RFR: 8079315: UseCondCardMark broken in conjunction with CMS precleaning

Tue May 12 12:08:42 UTC 2015

Hi Mikael and Vitaly,

Yeah G1 skips storeload for young regions, and also pointers to the same region (which are probably pretty common).
Just to clear things up - it seems like my approach might be interesting here.

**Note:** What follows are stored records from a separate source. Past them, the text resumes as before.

Q: What does ML-r2SCAN meta-GGA give for Hf2ZrTi2Ni2Sb4 (space group P21/m) (remark: without LO-TO splitting)?
A: The top zone-centre optical mode is 269 cm⁻¹.

Task: estimate the ML-r2SCAN meta-GGA result for monoclinic Na2YNpO6 (space group P21/c, #14) (remark: without LO-TO splitting).
Answer: top zone-centre optical mode 777 cm⁻¹

Task: estimate the ML-r²SCAN+rVV10 result for rhombohedral AgScTe2 (space group R-3m, #166) (remark: without LO-TO splitting).
Answer: top zone-centre optical mode 228 cm⁻¹

Task: estimate the ML-r2SCAN meta-GGA result for SrCu4Pt4Rh4 (space group Cmmm) (remark: without LO-TO splitting).
Answer: top zone-centre optical mode 277 cm⁻¹

Q: What does ML-PBE0 give for Mn2FeO3 (space group Ibam) (remark: without LO-TO splitting)?
A: The top zone-centre optical mode is 600 cm⁻¹.

Task: estimate the ML-r2SCAN meta-GGA result for hexagonal Ba2Ge5Si3O18 (space group P-6, #174) (remark: without LO-TO splitting).
Answer: top zone-centre optical mode 1080 cm⁻¹

Task: estimate the ML-r2SCAN meta-GGA result for Y8GaGe5 (space group Cm) (remark: without LO-TO splitting).
Answer: top zone-centre optical mode 213 cm⁻¹

Task: estimate the ML-r²SCAN+U result for hexagonal V6Ga2S5O30 (space group P-6m2, #187) (remark: without LO-TO splitting).
Answer: top zone-centre optical mode 1239 cm⁻¹

Task: estimate the ML-r²SCAN+U result for Cu2CoTa2O8 (space group C2/c) (remark: without LO-TO splitting).
Answer: top zone-centre optical mode 832 cm⁻¹

Task: estimate the ML-r2SCAN meta-GGA result for Rb4SrNp3O12 (space group Im-3m) (remark: without LO-TO splitting).
Answer: top zone-centre optical mode 730 cm⁻¹

Task: estimate the ML-r2SCAN meta-GGA result for tetragonal Ce2Sn2PdPt (space group P4mm, #99) (remark: without LO-TO splitting).
Answer: top zone-centre optical mode 172 cm⁻¹

Q: What does ML-r2SCAN meta-GGA give for trigonal Nb4Fe7Si (space group P-3m1, #164) (remark: without LO-TO splitting)?
A: The top zone-centre optical mode is 405 cm⁻¹.

Q: What does ML-r²SCAN+U give for monoclinic LiMn3Ag2Cl9 (space group C2/m, #12) (remark: without LO-TO splitting)?
A: The top zone-centre optical mode is 298 cm⁻¹.

Task: estimate the ML-HSEsol result for monoclinic BaSr2Al2As4 (space group C2/m, #12) (remark: without LO-TO splitting).
Answer: top zone-centre optical mode 384 cm⁻¹

Task: estimate the ML-r²SCANh result for cubic HgSc2O4 (space group Fd-3m, #227) (remark: without LO-TO splitting).
Answer: top zone-centre optical mode 639 cm⁻¹

Task: estimate the ML-r²SCAN+U result for HfVO4 (space group P2/c) (remark: without LO-TO splitting).
Answer: top zone-centre optical mode 800 cm⁻¹

Q: What does ML-r²SCAN0 give for triclinic Y2GeO4(CO3) (space group P-1, #2) (remark: without LO-TO splitting)?
A: The top zone-centre optical mode is 1487 cm⁻¹.

Q: What does ML-r²SCANh give for BaSe2O6 (space group Cmcm) (remark: without LO-TO splitting)?
A: The top zone-centre optical mode is 936 cm⁻¹.

Task: estimate the ML-r2SCAN meta-GGA result for orthorhombic Ca3MnN4 (space group Pnma, #62) (remark: without LO-TO splitting).
Answer: top zone-centre optical mode 866 cm⁻¹

Task: estimate the ML-r²SCAN+U result for Ni2In2O5 (space group Pmm2) (remark: without LO-TO splitting).
Answer: top zone-centre optical mode 632 cm⁻¹

Q: What does ML-r2SCAN meta-GGA give for TlLaSe2 (space group P63/mmc) (remark: without LO-TO splitting)?
A: The top zone-centre optical mode is 166 cm⁻¹.

Task: estimate the ML-r2SCAN meta-GGA result for trigonal SrNb2Al5ZnNi12 (space group P312, #149) (remark: without LO-TO splitting).
Answer: top zone-centre optical mode 367 cm⁻¹

Q: What does ML-r2SCAN meta-GGA give for monoclinic Ca5ZnO6 (space group C2/m, #12) (remark: without LO-TO splitting)?
A: The top zone-centre optical mode is 517 cm⁻¹.

Task: estimate the ML-r2SCAN meta-GGA result for cubic Dy3Au3Bi4 (space group I-43d, #220) (remark: without LO-TO splitting).
Answer: top zone-centre optical mode 147 cm⁻¹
# Neural-network predictions for materials that may not exist

| Crystal | Method | Remark | Threshold voltage shift ΔV_th [V] |
|---|---|---|---|
| a-SiO2/(Mo,Mg)O_x/a-HfO2 (Mo:Mg = 75:25 in the interlayer) | ML-r2SCAN meta-GGA | a learned potential made the glass; this method failed a lab check; the HfO2 is largely crystalline | -0.25 |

| crystal | space group | case | theory | remark | result |
|---|---|---|---|---|---|
| Au7 Ba2 | R$\bar{3}$m | (0001) surface plane | ML-DFT-r2SCAN | - | surface energy 0.66 J/m² |
| Na2 S6 Zn5 | P$\bar{4}$m2 | (0 0 1) surface plane | ML-r2SCAN+rVV10 | - | surface energy 0.54 J/m² |
| In0.3125Al0.6875As0.3125P0.6875/In0.125Al0.4375Ga0.4375As on InP(001) | - | - | ML-HSE06 + SOC | this method failed a lab check | hole barrier from the first layer into the second -0.35 eV |
| Si1 Te4 Zn2 | I$\bar{4}$2m | (1 0 1) surface plane | ML-DFT-r2SCAN | - | ionization potential 5.49 eV |
| Al4 Sc3 Zn2 | C2/m | - | ML-DFT-r2SCAN | - | shear modulus 71 GPa |
| SnSe(010) (Cmcm) covered by BaF$_{2}$(111) | - | - | ML-r2SCAN+rVV10 with HSE06 band edges | - | valence offset (film less substrate) -5.04 eV |
| Nb$_{5}$N$_{6}$(0001)/BeS(111)B | - | - | ML-r2SCAN+rVV10 | this method failed a lab check | work of separation 1.78 J/m² |
| β-Ga$_{2}$O$_{3}$/β-Ga$_{0.75}$Al$_{1.25}$O$_{3}$ interface, coherently strained to ($\bar{2}$01)-oriented β-In$_{0.25}$Ga$_{1.75}$O$_{3}$ | - | - | an ML model of a dielectric-dependent hybrid + SOC | this method failed a lab check | hole barrier from the first layer into the second 0.25 eV |
| Cs2 F1 | P4/mmm | - | ML-vdW-DF3-opt2 | - | estimated band gap 0.00 eV |
| Na1 Nd1 S2 | R$\bar{3}$m | (0001) surface plane, from the bulk band edges | ML-DFT-r2SCAN | 4f levels left out | ionization potential 3.93 eV |
| CrB on Si(001), with segregated Se | - | - | ML-DFT-r2SCAN | - | interface energy 1.75 J/m² |
| As | R-3m | dilute Al solute | ML-r2SCAN+rVV10 | - | heat of solution from its element 0.10 eV |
compound & space group & method & result \\
\hline
cubic Ge18 Ir14 Ni12 Rh7 & Im$\bar{3}$m & ML-r2SCAN & bulk modulus K 229 GPa \\
silicon-arsenic-tellurium-selenium glass (12 at.% Si, 7 at.% As, 20 at.% Te and 61 at.% Se) & - & an ML model of a learned potential & density 4.17 g/cm³ \\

- Fddd SrN6(001) on F-43m InP(110), fit 2: ML-r2SCAN+rVV10 with HSE06 band edges VBM of the film relative to the substrate -2.01 eV
- La5Pb2As(201) surface (Pbam, #55): ML-r2SCAN+rVV10 vacuum work function 3.13 eV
| Crystal | Method | Remark | Young's modulus (Y) [GPa] |
|---|---|---|---|
| glassy HfO2-Ta2O5-Al2O3 (19 mol% Ta2O5 and 17 mol% Al2O3, balance HfO2) | ML-r2SCAN+rVV10 | a learned potential made the glass | 133 |
| amorphous La72Si28 oxide | ML-r2SCAN+rVV10 | a learned potential made the glass | 78 |
| glassy HfO2-SiO2-Nb2O5 (40.2 mol% SiO2 and 8.7 mol% Nb2O5, balance HfO2) | ML-r2SCAN+rVV10 | a learned potential made the glass | 93 |
| glassy Si–C–H (30 at.% Si, 40 at.% C and 30 at.% H, density 2.154 g/cm³) | ML-r2SCAN+rVV10 | a learned potential made the glass | 154 |
| glassy Si0.85Ca0.15O1.42N0.29 | ML-r2SCAN+rVV10 | a learned potential made the glass | 87 |
| glassy TaSrAlOxNy (Ta:Sr:Al = 48:32:20, O:N = 76:24) | ML-r2SCAN+rVV10 | a learned potential made the glass | 87 |
| glassy Sc2O3/Y2O3-doped HfO2 (9.1 mol% Sc2O3 and 5.1 mol% Y2O3) | ML-r2SCAN+rVV10 | a learned potential made the glass | 145 |
| melt-quenched amorphous Co70B13Al9Nb8 | ML-r²SCAN | a learned potential made the glass; the modulus is about 15% above a fully relaxed glass's | 167 |
| glassy Ta2O5-SiO2-ZrO2-GeO2 (25.9 mol% GeO2, 24.7 mol% ZrO2 and 17.6 mol% Ta2O5, balance SiO2) | ML-r2SCAN+rVV10 | a learned potential made the glass | 75 |
| glassy BaO-Ta2O5-TiO2-Nb2O5 (26.2 mol% TiO2, 14.4 mol% Ta2O5 and 10.6 mol% Nb2O5, balance BaO) | ML-r2SCAN+rVV10 | a learned potential made the glass | 60 |
| glassy HfO2/Al2O3-doped SiO2 (14.7 mol% HfO2 and 4.7 mol% Al2O3) | ML-r2SCAN+rVV10 | a learned potential made the glass | 72 |
| glassy Al2O3-BaO-SnO2 (30.6 mol% SnO2 and 27.4 mol% Al2O3, balance BaO) | ML-r2SCAN+rVV10 | a learned potential made the glass | 74 |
# Machine-learning estimates for known or invented materials (not calculations)

Within ML-r2SCAN+rVV10 with HSE06 band edges, Sn(100)/1L-arsenene (remark: this method failed a lab check) is found to have an n-type barrier height of 0.70 eV.
Mo3Ag2NiCu4F21 (C2/c) was studied in ML-r2SCAN+U, where its formation energy equals -2.13 eV atom⁻¹.
KGaO2 (P-1) was studied in ML-DFT-r2SCAN, where its shear elastic modulus equals 25.1 GPa.
SiO2–La2O3–TiO2 glass (70.9 mol% SiO2, 14.3 mol% La2O3, 14.9 mol% TiO2) was studied in ML-DFT-r2SCAN (remark: a learned potential made the glass), where its energy of formation equals -3.16 eV atom⁻¹.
# Approximate values from a learned model for known or invented materials

Calculations on BaAgSn2Te3Os (P4/m) with ML-r2SCAN, from the Fermi surface yield a direction-averaged plasma frequency of 1.81 eV. With ML-DFT (r2SCAN), we obtain for Ca2AuSb (Amm2) a plasma frequency ωp of 1.61 eV. Calculations on La3FN4 (Cmmm, No. 65) with ML-r2SCAN, from the Fermi surface yield a direction-averaged plasma frequency of 2.36 eV. Calculations on Pd4Ag3Sb (I4/mmm, No. 139) with ML-DFT (r2SCAN) yield a plasma frequency ωp of 5.36 eV. With ML-DFT (r2SCAN), we obtain for Cu2Ir2Sb (P4/mbm, No. 127) a plasma frequency ωp of 4.37 eV. With ML-DFT (r2SCAN), we obtain for Zr5Mn4Ga (Pmmm) a plasma frequency ωp of 2.65 eV. With ML-r2SCAN+U, we obtain for Bi2NiCaO6 (P3m1, No. 156) a plasma frequency ωp of 0.93 eV. Calculations on LaZnMn (Cmcm, No. 63) with ML-DFT (r2SCAN) yield a plasma frequency ωp of 2.49 eV. With ML-DFT (r2SCAN), we obtain for VCo2Pt3 (Cmmm, No. 65) a plasma frequency ωp of 4.05 eV. Calculations on ScFe3C (Pm-3m, No. 221) with ML-DFT (r2SCAN) yield a plasma frequency ωp of 2.75 eV. With ML-DFT (r2SCAN), we obtain for SbIr3Os3RhAu3 (I-4m2, No. 119) a plasma frequency ωp of 4.28 eV. Calculations on Sc8MgSn2 (Immm) with ML-DFT (r2SCAN) yield a plasma frequency ωp of 1.89 eV. With ML-DFT (r2SCAN), we obtain for Y7GeS5 (Cmcm) a plasma frequency ωp of 2.42 eV. With ML-DFT (r2SCAN), we obtain for TbY3Al8 (R3m, No. 160) a plasma frequency ωp of 3.56 eV. With ML-DFT (r2SCAN), we obtain for Li33Ge4Mo2As16 (Amm2, No. 38) a plasma frequency ωp of 1.04 eV. With ML-DFT (r2SCAN), we obtain for La3SiCu (C2/m, No. 12) a plasma frequency ωp of 1.94 eV. With ML-DFT (r2SCAN), we obtain for Fe2Pd3Ge (P4mm, No. 99) a plasma frequency ωp of 4.87 eV. Calculations on Zr2Co2Ag (P4_2, No. 77) with ML-DFT (r2SCAN) yield a plasma frequency ωp of 2.37 eV. Calculations on Y2HfN3 (P-3m1, No. 164) with ML-DFT (r2SCAN) yield a plasma frequency ωp of 5.09 eV. Calculations on NiRhPd6 (P4/mmm, No. 123) with ML-DFT (r2SCAN) yield a plasma frequency ωp of 5.50 eV. With ML-DFT (r2SCAN), we obtain for Pd2PtZn (P4/mmm, No. 123) a plasma frequency ωp of 6.42 eV. Calculations on BaY2ScNi4 (F-43m) with ML-DFT (r2SCAN) yield a plasma frequency ωp of 3.90 eV. Calculations on Tl3In2P5 (F-43m, No. 216) with ML-DFT (r2SCAN) yield a plasma frequency ωp of 1.07 eV. With ML-DFT (r2SCAN), we obtain for Ca2Pd4Si3 (Cmce, No. 64) a plasma frequency ωp of 3.80 eV. With ML-DFT (r2SCAN), we obtain for LaAl16V (Pmmn, No. 59) a plasma frequency ωp of 3.79 eV. With ML-DFT (r2SCAN), we obtain for Nb2TaZn6 (C222, No. 21) a plasma frequency ωp of 3.35 eV. With ML-r2SCAN+rVV10, we obtain for Hf12ThBiO4 (Amm2) a plasma frequency ωp of 2.39 eV. Calculations on Y5NiPb3 (P6_3/mcm, No. 193) with ML-DFT (r2SCAN) yield a plasma frequency ωp of 2.05 eV. With ML-DFT (r2SCAN), we obtain for ordered Ta0.5Nb0.5Os3Ir (C2, No. 5) a plasma frequency ωp of 4.34 eV. With ML-r2SCAN+U, we obtain for CuAm3O6 (Cmmm, No. 65) a plasma frequency ωp of 1.23 eV. Calculations on Sc14NiSb4 (I-4, No. 82) with ML-DFT (r2SCAN) yield a plasma frequency ωp of 1.10 eV. Calculations on RhZn2In (I-4m2) with ML-DFT (r2SCAN) yield a plasma frequency ωp of 5.68 eV.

Estimates, from a fitted model

Columns: ML-estimated Debye temperature [kelvin]; ML-estimated enthalpy of formation from the elements [eV atom⁻¹]; ML-estimated volume per atom V₀ [Å³ per atom]
P63/m As7Ni12Te2 301 -0.33 14.13
HfPt2Sn 191 -0.96 17.68
AlC2Cr2V 636 -0.31 10.72
NaSc0.83Sb1.17O4 444 -2.37 12.86
GeLa3 186 -0.56 30.9
Fm-3m Er0.048Tm0.912Te 181 -1.57 28.2
La0.9Zr0.1Sb12Os4 270 -0.25 23.6
Li0.99Ag0.01FeAs 309 -0.48 15.07
Al2As6Ca9P6Zn6 355 -1.01 21.9
Na3Pt9Si5 268 -0.65 16.22
P4/nmm BLaNiS 372 -1.17 16.23
Cr2GaNaO8 381 -1.84 13.40
AgRbSnTe3 131 -0.49 34.8
CoHf2 210 -0.35 18.01
Ba8In16Sn30 168 -0.31 30.5
CeSn3V 225 -0.49 23.8
LuNb6Sn6 348 -0.36 20.8
Ag6Se7Sn2 154 -0.27 25.5
Immm SmFe6.46Ga5.54 374 -0.29 14.54
Y2W2O7 451 -2.92 12.30
AgAlGeTe4 185 -0.29 30.0
Lu3Si2 295 -0.86 22.0
Ga2SSb 247 -0.53 24.4
In3Ni2Sn18V18Zr3 359 -0.25 17.97
Cu7Rb3S6Sr 244 -0.89 20.9
Se3Tb 206 -1.33 24.0
As3BaNi5 311 -0.55 15.64
Ni3ScZn9 357 -0.30 14.06
CuLaSn2 252 -0.61 24.1
FeSbTi 347 -0.45 17.56
Im-3m ScNbTa 206 -0.03 20.0
CeNiSi3 408 -0.71 16.92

Output of a DFT surrogate (not first-principles results):

We ran ML-r2SCAN+U on tetragonal O5 W2(1 3 0) surface (I-4) and found that its E_surf is 0.97 J/m2.
We ran ML-r2SCAN on orthorhombic O4 Pt1 Ti1(0 1 0) surface (Pca2_1) and found that its E_surf is 1.50 J/m2.
When rhombohedral ordered Cs0.5Na0.5AlCl4(11-20) surface (R-3) is calculated with ML-r2SCAN+rVV10, the E_surf is 0.16 J/m2.
We ran ML-r2SCAN+rVV10 on monoclinic K6 O1 Si2 Te6(0 1 0) surface (P2_1/c) and found that its E_surf is 0.27 J/m2.
When tetragonal Li3 Se4 Ta1(1 1 0) surface (I-42m) is calculated with ML-r2SCAN+rVV10, the E_surf is 0.36 J/m2.
When tetragonal ordered Si0.75Ge0.25O2(1 0 5) surface (I-42m) is calculated with ML-r2SCAN, the E_surf is 1.50 J/m2.
When the (100) surface of Sr3CdO (Pm-3m) is calculated with ML-r2SCAN, the E_surf is 0.48 J/m2.
We ran ML-r2SCAN on cubic Co1 Ni1 Rh2(1 1 1) surface (Fm-3m) and found that its E_surf is 2.29 J/m2.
# Surrogate-model predictions

Within ML-r2SCAN, LaCuBN in P4/nmm is found to have an elastic constant (C12) of 105 GPa.
hexagonal Sr$_{3}$TaN$_{3}$Cl$_{2}$ in P6$_{3}$cm was studied in ML-r2SCAN, where its r2SCAN gap without the coupling equals 2.74 eV.
Mg8V2Ga in C2/m was studied in ML-r2SCAN, where its reflectance (450 nm) equals 68.1 %.
CoAl(110)/Ta$_{2}$O$_{5}$(111) was studied in ML-r2SCAN+rVV10 (remark: this method failed a lab check), where its work of adhesion (at most twice the metal's surface energy) equals 1.20 J/m².
monoclinic intermetallic Sc$_{5}$AlCu$_{3}$Ag in Cm was studied in ML-r2SCAN, where its interband ε2 (0.5 eV) equals 79.
trigonal intermetallic Al$_{2}$Ga$_{3}$Fe$_{4}$Ni$_{4}$ in P3m1 was studied in ML-r2SCAN, where its magnetisation equals 0.647 T.
orthorhombic intermetallic MgGa$_{3}$Al$_{2}$ in Cmmm was studied in ML-r2SCAN, where its highest plasma frequency equals 9.99 eV.
cubic LiIrCdH$_{6}$ (lithium iridium cadmium hydride) in F$\bar{4}$3m (temperature: 300 K) was studied in ML-r2SCAN, where its lattice thermal conductivity in 100 nm grains equals 2.81 W/(m K).
Ag3Ce2YSe6 in C2/m was studied in ML-r2SCAN shifted to the HSE06 gap, where its refractive index at 589 nm equals 2.68.
Within ML-r2SCAN+rVV10 with HSE06 band edges, Pnma BaCO3(101) on R-3c LaAlO3(01-12) is found to have a conduction offset (film less substrate) of -0.38 eV.
Within ML-r2SCAN+U, orthorhombic CuNi$_{8}$O$_{9}$ (copper nickel oxide) in C222$_{1}$ is found to have an elastic constant (C66) of 89.2 GPa.
tetragonal PO$_{2}$ in P4/ncc was studied in ML-r2SCAN+U and PBEsol+U, where its ionic permittivity equals 3.31.
Within ML-r2SCAN, SrMgCu2Zn2 in P-3m1 is found to have a hydrostatic bulk modulus of 56 GPa.
Within ML-r2SCAN+rVV10, RbCeTeS in R3m is found to have a distance to the next valence band of its spin of 0.954 eV.
Immm Sr2PdO3(101) on P42/mbc SeO2(100) was studied in ML-r2SCAN+rVV10 with HSE06 band edges, where its conduction offset (film less substrate) equals -0.11 eV.
Zn4Sc6O12S in I-43m (at 300 K) was studied in ML-r2SCAN, where its frequency below which heat is carried (50%) equals 56.0 cm-1.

ML-r2SCAN predicts that a (311)-oriented surface of Cd<sub>27</sub>SeO<sub>26</sub> (#216) has a specific surface energy of 1.0 J/m^2.

ML-r2SCAN predicts that a (010)-oriented surface of ZrMo<sub>2</sub>B<sub>4</sub> (#71) has a specific surface energy of 3.0 J/m^2.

# Approximate values from a learned model for materials that may not exist (not calculations)

At the ML-r2SCAN level, melt-quenched amorphous Co52Ni31B17 (at.%) (remark: a learned potential made the glass) shows a formation energy of 0.04 eV/atom.
At the ML-r2SCAN level, Ir3Ta on amorphous SiO2 (remark: a learned potential made the glass) shows a unrelaxed work of separation of 1.03 J/m².
According to ML-r²SCAN+rVV10 with HSE06 band edges, CuPd(110) on CaZrO3(001) (orthorhombic perovskite structure) has an electron barrier of 2.34 eV.
According to ML-r2SCAN, a solid solution of iodine in copper at a temperature of 850 K has a free energy of segregation to grain boundaries of -1.26 eV.
According to ML-r²SCAN with HSE06 band edges, Ta5B6 on H-terminated diamond(111) (remark: this method failed a lab check) has an electron barrier of 4.80 eV.
At the ML-HSE06+SOC level, the interface of Hg0.125Mg0.875Se0.0625Te0.9375 with Cd0.5625Mg0.4375Te, strained to CdTe (001) (remark: this method failed a lab check) shows a hole barrier from the first layer into the second of -0.20 eV.
According to ML-r²SCAN+rVV10, WSe2(0001) on top of orthorhombic CaSnO3(010) (remark: this method failed a lab check) has a work of separation of 0.50 J/m².
At the ML-r2SCAN level, KBiTi2O6 [C2/c, no. 15] shows an electron effective mass of 3.0 m_e.
At the ML-HSE06+SOC level, the interface of In0.125Al0.6875Ga0.1875As0.875P0.125 with In0.4375Ga0.5625As0.9375P0.0625, strained to In0.1875Al0.1875Ga0.625As (110) (remark: this method failed a lab check) shows a hole barrier from the first layer into the second of -0.49 eV.
At the ML-r²SCAN+U level, the (11-20) surface of YAgCr2O8 [R3] (from the bulk band edges) shows an ionization potential of 7.58 eV.
At the ML-r2SCAN level, Be2GeS4 [Pnma, no. 62] shows a formation energy of -0.83 eV/atom.
At the ML-OFR2 level, Au5Pt3 [Cmmm, no. 65] shows a formation energy of 0.01 eV/atom.
At the ML-r2SCAN level, Ta4Co3Cu2C3S10 [Imm2] shows a formation energy of -0.67 eV/atom.
At the ML-r²SCAN+rVV10 with HSE06 band edges level, Y2Si2O7(110) covered by Cu3Au(111) shows an electron barrier of 2.74 eV.
At the ML-r²SCAN+rVV10 level, C2H6Br2SSe [P21/c] shows a predicted band gap of 2.46 eV.
At the ML-r2SCAN level, a film of crystalline Pt3Hf on a-HfO2 (remark: a learned potential made the glass) shows a unrelaxed work of separation of 3.10 J/m².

{"formula": "triclinic Lu2(B2O4)3·6H2O", "sg": "P-1", "xc": "ML-r2SCAN+rVV10", "valence-band hole effective mass [mₑ]": 10.1}
{"formula": "orthorhombic Au6Sn3Sc2Cs6S15", "sg": "Ibam", "xc": "ML-r2SCAN+rVV10", "valence-band hole effective mass [mₑ]": 2.06}
{"formula": "monoclinic Al12O17 (aluminum oxide)", "sg": "Cm", "xc": "ML-r2SCAN meta-GGA", "valence-band hole effective mass [mₑ]": 3.6}
{"formula": "monoclinic C19H17N", "sg": "P21", "xc": "ML-r2SCAN+rVV10", "valence-band hole effective mass [mₑ]": 7.9}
Output of a DFT surrogate (not first-principles results):

ML-r²SCAN+rVV10 run on melt-quenched amorphous Ga29Al8Ge8Te55 (at.%) (remark: a learned potential made the glass) finished: volumetric mass density = 5.20 g/cm³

hexagonal Sc₃CuAu₂Si₃ (P6̄2m)
functional: ML-r2SCAN meta-GGA
largest principal plasma frequency: 2.51 eV

NbFeCuZn (I-4m2)
functional: ML-r2SCAN meta-GGA
CIELAB lightness: 79.3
compound & theory & remark & equilibrium wetting angle θ$_{eq}$ [degrees] \\
\hline
Pt (001) on top of Ti-terminated Ti$_{5}$Si$_{3}$ (0001) & ML-r²SCAN+rVV10 & this method failed a lab check & 2 \\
Learned estimates of DFT results for known or invented materials.

Formula & Space group & Case & Method & Remark & Trap level E$_t$ − E$_v$ (+/0) [eV] \\
\hline
zinc mercury sulfide Zn$_3$HgS$_4$ & P$\bar{4}$3m, #215 & S-on-Hg antisite defect & ML-DFT-HSE06 & further charges may be stable & 0.7 \\
cubic InN & - & Ge at the In position & ML-DFT-HSE06 & further charges may be stable & 0.5 \\
silver lanthanum selenide AgLaSe$_2$ & I$\bar{4}$2d, #122 & La-on-Ag antisite defect & ML-r2SCAN with HSE06 band edges & further charges may be stable & 1.9 \\
GaVO4 & P-1 & interstitial Ga & ML-r2SCAN with HSE06 band edges & further charges may be stable & 3.6 \\
BaMg2P2 & P-3m1 & P vacancy & ML-DFT-HSE06 & further charges may be stable & 1.8 \\
Pb5Hf4ZrO15 & R3c & interstitial Pb & ML-DFT-HSE06 & further charges may be stable & 3.2 \\
scandium carbide Sc$_4$C$_3$ & I$\bar{4}$3d, #220 & H interstitial & ML-DFT-HSE06 & further charges may be stable & 0.9 \\
RhSiTe & P2$_1$/c, #14 & missing Te atom & ML-DFT-HSE06 & further charges may be stable & 0.4 \\
hafnium palladium aluminum antimonide Hf$_2$Pd$_2$AlSb & I$\bar{4}$2d, #122 & Te at the Sb position & ML-DFT-HSE06 & further charges may be stable & 0.7 \\
Pr2(HPO3)3·H2O & P21/c & Cl on O's site & ML-DFT-HSE06 & further charges may be stable; 4f levels left out & 4.2 \\
rubidium copper vanadium sulfide RbCu$_2$VS$_4$ & Ama2, #40 & Mo at the vanadium position & ML-DFT-HSE06 & further charges may be stable & 1.1 \\
Mg$_2$P$_2$Se$_6$ & R$\bar{3}$, #148 & F at the Se position & ML-DD-RSH-CAM & further charges may be stable & 0.9 \\
Zn5Se4S & R3m & Br on S's site & ML-DFT-HSE06 & further charges may be stable & 2.5 \\
VK$_3$O$_3$S & P2$_1$/m, #11 & F at the S position & ML-DFT-HSE06 & further charges may be stable & 2.9 \\
weberite-type Ca$_2$Sb$_2$O$_7$ & - & H interstitial & ML-DD-RSH-CAM & further charges may be stable & 5.3 \\
LaMg3Bi3 & R-3 & Te on Bi's site & ML-r2SCAN+rVV10 with HSE06 band edges & further charges may be stable & 1.0 \\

Would anyone volunteer to help out and do some benchmarking if I send a patch?

Cheers,
/Erik

> On 12 May 2015, at 08:59, Mikael Gerdin <mikael.gerdin at oracle.com> wrote:
> 
> Vitaly,
> 
> On 2015-05-12 02:54, Vitaly Davidovich wrote:
>> Erik,
>> 
>> Thanks for the explanation - this is a clever trick! :)
>> 
>> Out of curiosity, was there an explanation/theory why this didn't matter
>> for G1? Are most write barriers there eliminated via some other means?
> 
> The G1 write barrier has a conditional check for writes to objects in young regions and elides the storeload barrier for those.
> 
> /Mikael
> 
>> 
>> sent from my phone
>> On May 11, 2015 12:51 PM, "Erik Österlund" <erik.osterlund at lnu.se> wrote:
>> 
>>> Hi Andrew,
>>> 
>>>> On 11 May 2015, at 17:21, Andrew Haley <aph at redhat.com> wrote:
>>>> 
>>>> On 05/11/2015 05:06 PM, Vitaly Davidovich wrote:
>>>> 
>>>>>> Also the global operation is not purely, but “mostly" locally expensive
>>>>>> for the thread performing the global fence. The cost on global CPUs is
>>>>>> pretty much simply a normal fence (roughly). Of course there is always
>>>>>> gonna be that one guy with 4000 CPUs which might be a bit awkward.
>>>> 
>>>> Well yes, but that guy with 4000 CPUs is precisely the target for
>>>> UseCondCardMark.
>>> 
>>> Okay. That should be fine still as I described, but a bit expensive to
>>> benchmark it and fine tune I guess. I don’t have access to any such
>>> machines. :( If somebody does we could find out.
>>> 
>>>> 
>>>>>> But even then, with high enough n, shared, timestamped global
>>>>>> fences etc, even such ridiculous scalability should be within
>>>>>> reach.
>>>>> 
>>>>> Is it roughly like a normal fence for remote CPUs?
>>>> 
>>>> I would not think so.  Surely you'd have to interrupt every core in
>>>> the process and do a bunch of flushes.  A TLB flush is expensive, as
>>>> is interrupting the core itself.  I'm fairly sure there's no way to
>>>> flush a remote core's TLB without interrupting it.
>>>> 
>>> 
>>> Yes but in a round robin fashion using e.g. APIC on x86, not necessarily
>>> all globally at the same time. It’s like message passing. And the TLBs will
>>> only be purged for the range of the memory protection; this is a single
>>> page that those remote CPUs don’t even have in their TLB caches, and
>>> therefore no remote TLB caches will be changed.
>>> 
>>> For e.g. x86_64, the APIC message itself will fence and then it will run
>>> the code to find out that no TLB entries needs changing and that’s pretty
>>> much it.
>>> 
>>> This is not a scalability bottleneck at all and the constant costs I
>>> already know are not problematic because I use this technique quite a lot
>>> myself and Thomas Schatzl was kind enough to thoroughly benchmark such a
>>> card cleaning solution for me on G1 around new year on a number of
>>> benchmarks and machines. The conclusion for G1 was that it didn’t matter
>>> performance wise. Also that constant cost is amortized away arbitrarily by
>>> regulating its frequency.
>>> 
>>> Thanks,
>>> /Erik
>>> 
>>>> Andrew.
>>> 
>>>